To answer this question properly, one needs two things: a model of computation and a notion of (time) complexity. Especially when talking about sub-linear complexity, the influence of the model of computation is extremely important. Starting from linear-time (and especially when dealing with polynomial time), it becomes mostly irrelevant and people avoid mentioning it. Consider addition for example:
- Turing machine1 with classical time complexity: addition takes linear time on the size of the input because the machine has to read the inputs and that takes linear time.
- Straight-line program(SLP) counting number of instructions: addition is in constant time because there is an instruction for that.
- Boolean circuit with depth complexity: addition takes logarithmic time in the size of the input (using an optimized adder).
In fact Turing machines are not a very accurate model of current computers because they cannot do random accesses2 and very little can be done in constant time. This why counter machines and RAM models are more accurate, but also come with their drawbacks. Models such as SLP where addition is a constant time operation are known to be unrealistic because they can produce numbers of exponential size in the number of instructions.
When dealing with numbers, it is common to refer to "bit-complexity" and what it really means is a model that deals with bits and has random access memory. In this kind of model, addition can be done in linear time and multiplication in $O(n\log n \log\log n)$ where $n$ is the number of bits.
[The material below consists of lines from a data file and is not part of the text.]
| Compound | Space group | Theory | Remark | Result | lab value |
|---|---|---|---|---|---|
| Au3Mn4Ti2 | P4/nmm | r2SCAN | - | maximum local moment m_max 3.99 Bohr magnetons; magnetic polarization J 0.00 T; magnitude of the spin polarization at the Fermi level 0.0 %; magnetic energy difference ΔE = E_other − EFM (lowest-energy other order) -334 meV per magnetic atom | - |
| CoF2 | P42/mnm | r2SCAN+rVV10 | - | maximum local moment m_max 2.58 Bohr magnetons; magnetic polarization J 0.00 T; magnetic energy difference ΔE = E_other − EFM (lowest-energy other order) -16 meV per magnetic atom | ordered moment = 2.57 μB (for Co, at a low temperature) |
| pentlandite-type Co9Se8 | - | r2SCAN | - | maximum local moment m_max 1.28 Bohr magnetons; magnitude of the spin polarization at the Fermi level 18 % | - |
| CoO6V2 | C2/m | r2SCAN+U | - | maximum local moment m_max 2.48 Bohr magnetons; magnetic polarization J 0.00 T; magnetic energy difference ΔE = E_other − EFM (lowest-energy other order) -13.6 meV per magnetic atom | CoO6V2 (P-1): saturation moment per atom = 0.3222 μB (powder, in a saturating field, 2 K, magnetisation isotherm) |
| Ba2FeO3 | P2_1/c | HSE06 | - | maximum local moment m_max 3.21 Bohr magnetons; magnetic polarization J 0.00 T; magnetic energy difference ΔE = E_other − EFM (lowest-energy other order) -5 meV per magnetic atom | - |
| AuCl5Mn | I4 | r2SCAN+U | - | maximum local moment m_max 4.21 Bohr magnetons; magnetic polarization J 0.00 T; magnetic energy difference ΔE = E_other − EFM (lowest-energy other order) -9.2 meV per magnetic atom | - |
| CsVF4 | P4/mbm | r2SCAN+U | the magnetic order is undecided | maximum local moment m_max 1.52 Bohr magnetons; magnetic polarization J 0.24 T; magnetic energy difference ΔE = E_other − EFM (lowest-energy other order) 0.0 meV per magnetic atom | - |
| NiF3 | I41/a | r2SCAN+U | - | maximum local moment m_max 0.99 Bohr magnetons; magnetic polarization J 0.19 T | - |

Wikipedia has a page listing other operations.
1I am going to ignore the possible variations on the number of tapes, in this example we can consider that the two numbers are on different tapes and we have a dedicated output tape.
2Though one can argue that current computers are really only finite automata because they are finite, but this is not necessarily a useful point of view; or that computers really have logarithmic time random access in the size of the memory.